The budgets may be rising for James Wan, who was at the helm of Furious 7, a sequel that cost nearly $200 million to make and grossed $1.5 billion worldwide. But there will always be a place in his heart and his schedule for economical horror, which describes most of his films, including Saw,
Insidious, and The Conjuring. Wan, whose second Conjuring movie is still generating plenty of profit despite an immodest for him $40 M price tag, is a producer on Lights Out, a horror film whose meager $5 million budget guarantees it commercial success.
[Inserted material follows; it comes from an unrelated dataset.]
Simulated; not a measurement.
{"formula": "Rb3KMg2Sn2", "space_group": "Pm", "property": "refractive index and optical absorption", "method": {"name": "r²SCAN by independent particles, moved to HSE06's gap, without excitons, local fields, phonons or spin–orbit coupling", "program": "dft", "known_error": "In our tests on 54 crystals with direct gaps over 1.2 eV, it missed the refractive index measured below the gap by 3% on average, while Abbe numbers were about a quarter too high, and absorption near the edge was often only half the measured."}, "caution": "The crystal's structure or ground state is in some doubt; see the notes after the results.", "structure": {"cell": {"a": 7.193, "b": 6.641, "c": 7.303, "beta": 103.91}, "sites": [["Rb", "1a", 0, 0, 0], ["Rb", "1a", 0.3428, 0, 0.6649], ["Rb", "1b", 0.0747, 0.5, 0.3894], ["K", "1b", 0.7307, 0.5, 0.724], ["Mg", "2c", 0.5388, 0.2499, 0.1974], ["Sn", "1a", 0.7861, 0, 0.4504], ["Sn", "1b", 0.2947, 0.5, 0.9413]], "relaxed_in": "r²SCAN", "starting_structure": "a calculated one from the Open Quantum Materials Database"}, "values": {"refractive_index_at_long_wavelengths": 3.29, "electronic_permittivity": 10.8, "refractive_index_at_589_nm": 3.36, "refractive_index_at_589_nm_by_polarisation": {"at 50° from a": 3.78, "at 36° from c": 2.28, "along b": 3.85}, "birefringence_at_long_wavelengths": 0.644, "birefringence_at_589_nm": 1.577, "abbe_number": null, "onset_of_direct_absorption_at_1_per_μm_eV": 0.84, "onset_above_band_gap_eV": 0.4, "onset_of_direct_absorption_at_10_per_μm_eV": 1.49, "direct_absorption_at_589_nm_per_μm": 64, "efficiency_of_an_ideal_solar_cell_0.5_μm_thick_by_direct_absorption_percent": 9.1}, "ground_state": {"method": "r²SCAN", "program": "dft", "energy_above_hull_meV_per_atom": 2, "magnetic_order": "none"}, "notes_on_the_results": {"notes": ["Every transition is moved up by 0.08 eV, which makes the least direct gap 0.76 eV, as in HSE06. The band gap in HSE06 is 0.44 eV, and without phonons nothing is absorbed between the two.", "The transition across r²SCAN's least direct gap, at Γ, is weak: its Kane energy 2|p|²/m is 0.03 eV, as a mean over polarisations. The first transition at that point whose mean Kane energy is 1 eV or more lies 0.07 eV higher.", "Some polarisation reaches 1 per μm at 0.80 eV, and at 1.00 eV all of them do, a spread of 0.19 eV. The first polarisation lies at 31° from c and the last at 47° from a, 88° apart.", "Up to 8 eV, the mean ε₂, smoothed by 0.1 eV, has peaks of 21 at 1.9 eV and 7.3 at 3.9 eV.", "Light of 589 nm lies above the direct gap, so the index there is the real part of a complex one, which we haven't tested and which can change fast with the wavelength. The mean index doesn't rise from 656 nm to 486, where it is 4.23 and 1.61, so it has no Abbe number.", "Sunlight (AM1.5G) offers 66.8 mA/cm² above the band gap of 0.44 eV, of which a film 500 nm thick on a mirror, with no reflection at its front, absorbs 53.2 by direct transitions. With only the radiative loss of a perfect absorber with that gap, a film's efficiency would be 9.1%.", "The onsets share the error of HSE06's gap. In our tests on 27 semiconductors to which it gave under 1 eV, HSE06 missed the measured gap by 0.2 eV on average.", "The remaining notes are on the crystal's structure and ground state.", "In r²SCAN, a gap as narrow as this crystal's is often half the real one, or less."]}, "run_times": {"this_property": ["HSE06 single point with band energies (8 atoms, 40 k-points, bands at 5 k-points): 26 s on 16 vCPUs (Intel Xeon).", "r²SCAN single point with independent-particle optics (8 atoms, 90 k-points, 99 bands, k·p interpolation between the k-points): 3.1 min on 4 vCPUs (Intel Xeon).", "r²SCAN single point with independent-particle optics (8 atoms, 90 k-points, 1 k-point for the optics, 15 empty bands): 75 s on 4 vCPUs (Intel Xeon).", "Together these used 24 vCPU-minutes."]}}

Lights Out is the feature debut of director David F. Sandberg, whose 3-minute 2013 short film of the same name is adapted by The Thing remaker and A Nightmare on Elm Street rebooter Eric Heisserer. The film establishes its premise quickly and effectively in a prologue that largely served as its teaser trailer. Paul (Billy Burke), some kind of executive of a garment company, has an hour of work left before coming home to his sick wife Sophie (Maria Bello) and their son Martin (Gabriel Bateman). But something is strange at the workplace: a shadowy figure appears when the lights are off and disappears when they come on.
Paul doesn't make it home or past the opening scene, but that shadowy figure does. It is a consoling otherworldly presence for the manic depressive Sophie and the stuff of nightmares for Martin, who can't sleep at home and keeps dozing off at school to the concern and intervention of child services. Martin's older sister, independent commitment phobe Rebecca (Teresa Palmer, with an American accent that comes and goes), takes the boy out of their mother's home to crash at her child-unfriendly apartment. Child services frowns upon that arrangement and the relocation does not prevent that shadowy figure, who we come to know as a storied ghost named Diana, from haunting Sophie's children.
Lights Out unfolds as a parade of jump scares built around the notion that the dark can be terrifying. How many different ways can you have light going out and Diana appearing? The movie concocts as many scenarios as it can: dead lightbulbs, candles, flashlights, cell phones, black light, a fire, and, of course, a climactic power outage.
There's very little intelligence and sophistication to this, a movie that opens with a shot of a streetlight. It nonetheless provoked nervous laughter and some cathartic snark from the engaged crowd at my packed screening.
Am I mistaken in thinking that Maria Bello was once a respected actress? Palmer has turned 30 without making that leap to stardom, though she continues to enjoy prominent steady work. As the boyfriend Rebecca is reluctant to label as such, Alexander DiPersia is the closest thing the film has to a scene stealer. This young Edgar Ramνrez doppelganger probably stands to benefit the most from this movie being seen and appreciated.
Too routine and minor to generate any feelings of disappointment, Lights Out takes its concept as far as it can, while feeling overstretched even at just 81 minutes including credits. The highlight for me was probably the random out-of-nowhere flashback establishing Rebecca as a '90s kid with a movie poster of Macaulay Culkin's Richie Rich on her wall. Good old Richie Rich.